AbstractWe conducted hydrothermal experiments at 300°C and at pressure varying from 2.2 to 3.4 kbar to study the effect of fluid salinity on the coupling between molecular hydrogen (H2) formation and olivine serpentinization, where peridotite and olivine with 25–50 μm of starting grain sizes were reacted with pure H2O and saline solutions (0.5, 1.5, and 3.3 M NaCl). Serpentine, the main hydrous mineral in most experiments, was quantified according to calibration curves based on Fourier‐transformed infrared spectroscopy and X‐ray diffraction analyses. Compared to pure H2O, saline solutions promote the hydrothermal alteration of olivine and peridotite. For experiments with peridotite and pure H2O, 67% of reaction extent was achieved after 14 days, which increased to 89% in experiments with medium‐salinity solutions (1.5 M NaCl) over the same period.
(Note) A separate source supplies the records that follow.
Calculated properties

Within PBE+D3, GaGd4S9Sb in Aea2, No. 41 is found to have an atomic volume of 21.6 Å³/atom. In experiments on it, the volume is 22.16 Å³/atom (293 K, diffraction).
CrF3 in R-3c was studied in r²SCAN, where its atomic volume equals 11.8 Å³/atom.
Within PBE0, B1 sodium fluoride is found to have an atomic volume of 12.4 Å³/atom. In the lab, NaF (Fm-3m) shows a volume of 12.49 Å³/atom (341 K, diffraction).
bismuth zinc oxyborate in Pba2, No. 32 was studied in r²SCANh, where its atomic volume equals 12.1 Å³/atom. When Bi2ZnB2O7 (Pba2) is measured, the volume is 12.13 Å³/atom (293 K, diffraction).
LuPrSe3 in Cmcm, No. 63 was studied in r²SCAN+D3, where its atomic volume equals 25.9 Å³/atom. Experimentally, it has a volume of 25.67 Å³/atom (193 K, diffraction).
Within r²SCAN, Fe2VSn in Fm-3m is found to have an atomic volume of 13.8 Å³/atom. Measurements on it find a volume of 13.23 Å³/atom (diffraction).
hexagonal copper(II) sulfide was studied in MS2, where its atomic volume equals 16.8 Å³/atom. As measured, it has a volume of 17.01 Å³/atom (diffraction).
Within SCAN, Pt2Al3 in P-3m1 is found to have an atomic volume of 15.6 Å³/atom.
Within optB88-vdW, platinum diselenide in P-3m1, No. 164 is found to have an atomic volume of 21.4 Å³/atom. In the lab, it shows a volume of 20.18 Å³/atom (diffraction).
magnesium bromide in P-3m1, No. 164 was studied in HSE, where its atomic volume equals 30.8 Å³/atom.
Within PBE0, cubic boron antimonide is found to have an atomic volume of 17.8 Å³/atom.
Ruddlesden–Popper O7Sr3Ti2 was studied in vdW-DF2, where its atomic volume equals 13.8 Å³/atom. As measured, it has a volume of 12.92 Å³/atom (diffraction).
Within optB88-vdW, zirconium dodecaboride in Fm-3m, No. 225 is found to have an atomic volume of 7.8 Å³/atom. As measured, it has a volume of 7.82 Å³/atom (293 K, diffraction).
Within r²SCAN+rVV10, Ba2O18Te3V4 in C2/c, No. 15 is found to have an atomic volume of 14.8 Å³/atom. When it is measured, the volume is 15.09 Å³/atom (293 K, diffraction).
Within r²SCAN, MoPt2-type VPt2 in Immm is found to have an atomic volume of 14.7 Å³/atom. When VPt2 (Immm) is measured, the volume is 14.39 Å³/atom (diffraction).
Within r²SCAN+rVV10, K3NaSe8Sn3 in P4/nbm, No. 125 is found to have an atomic volume of 30.0 Å³/atom.
Within rVV10, O11Pr2Te4 in C2/c, No. 15 is found to have an atomic volume of 15.9 Å³/atom. As measured, O11Pr2Te4 (C2/c) has a volume of 14.89 Å³/atom (diffraction).
B1 scandium nitride was studied in PET-OMATPES (a learned potential that was trained on r²SCAN), at its own relaxed structure and not DFT's, where its atomic volume equals 11.5 Å³/atom. As measured, ScN (Fm-3m) has a volume of 10.94 Å³/atom (diffraction).
La5Si3 in I4/mcm, No. 140 was studied in optB86b-vdW, where its atomic volume equals 27.2 Å³/atom. Experiment gives it a volume of 28.05 Å³/atom (diffraction).
Within r²SCAN-L, palladium thiophosphate in P-3m1, No. 164 is found to have an atomic volume of 24.3 Å³/atom. In experiments on it, the volume is 22.54 Å³/atom (diffraction).
Within PBE0, Ni2P in P-62m is found to have an atomic volume of 10.7 Å³/atom. When it is measured, the volume is 11.17 Å³/atom (diffraction).
CsErSe3Zn in Cmcm, No. 63 was studied in r²SCAN+D3, where its atomic volume equals 29.2 Å³/atom. Experimentally, CsErSe3Zn (Cmcm) has a volume of 29.45 Å³/atom (153 K, diffraction).
iron orthosilicate olivine was studied in BEEF-vdW, where its atomic volume equals 11.3 Å³/atom. As measured, it has a volume of 10.96 Å³/atom (296 K, diffraction).
InRbS2 in C2/c, No. 15 was studied in BLYP, where its atomic volume equals 33.2 Å³/atom. Measurements on it find a volume of 29.33 Å³/atom (diffraction).
Within GGA-PBEsol, GaY in Cmcm, No. 63 is found to have an atomic volume of 23.2 Å³/atom. In experiments on it, the volume is 23.79 Å³/atom (diffraction).
Within r²SCAN+rVV10, CeSn3 in Pm-3m is found to have an atomic volume of 25.9 Å³/atom. In experiments on CeSn3 (Pm-3m), the volume is 26.14 Å³/atom (diffraction).
LiSrBO3 in P21/c was studied in r²SCAN, where its atomic volume equals 11.7 Å³/atom. Experimentally, it has a volume of 11.64 Å³/atom (diffraction).
cementite (Fe3C) in Pnma was studied in MS2, where its atomic volume equals 9.3 Å³/atom. As measured, it has a volume of 9.67 Å³/atom (80 K, diffraction).
ThSi2-type barium digermanide was studied in optB86b-vdW, where its atomic volume equals 27.8 Å³/atom. Experiment gives BaGe2 (I41/amd) a volume of 27.93 Å³/atom (diffraction).
demicheleite-(Br) (bismuth sulfobromide) was studied in revPBE+D3, where its atomic volume equals 26.1 Å³/atom. As measured, it has a volume of 26.00 Å³/atom (diffraction).
full-Heusler Co2SnTi was studied in PET-OMat (a learned potential that was trained on PBE), at its own relaxed structure and not DFT's, where its atomic volume equals 14.1 Å³/atom. In the lab, it shows a volume of 14.02 Å³/atom (diffraction).
Within rev-vdW-DF2, orthorhombic FeLuO3 in Pnma, No. 62 is found to have an atomic volume of 10.9 Å³/atom. As measured, it has a volume of 10.94 Å³/atom (diffraction).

Medium‐ and high‐salinity solutions inhibit H2 formation during serpentinization, which is associated with the serpentinization of pyroxene especially clinopyroxene. The redox conditions were constrained according to the equilibrium H2,aq = H2,g, and very reducing conditions were achieved during the serpentinization of olivine and peridotite. This study is the first to show iowaite formation directly from peridotite serpentinization, indicating alkaline solutions. Thermodynamic calculations suggest that the hydrolysis of NaCl (NaCl + H2O = HCl + NaOH) may yield alkaline solutions, due to higher dissociation constants of NaOH compared to HCl. This study suggests that chlorine greatly influences the serpentinization of olivine and peridotite in natural geological settings. It also indicates that iowaite formation may not require oxidizing conditions as previously thought.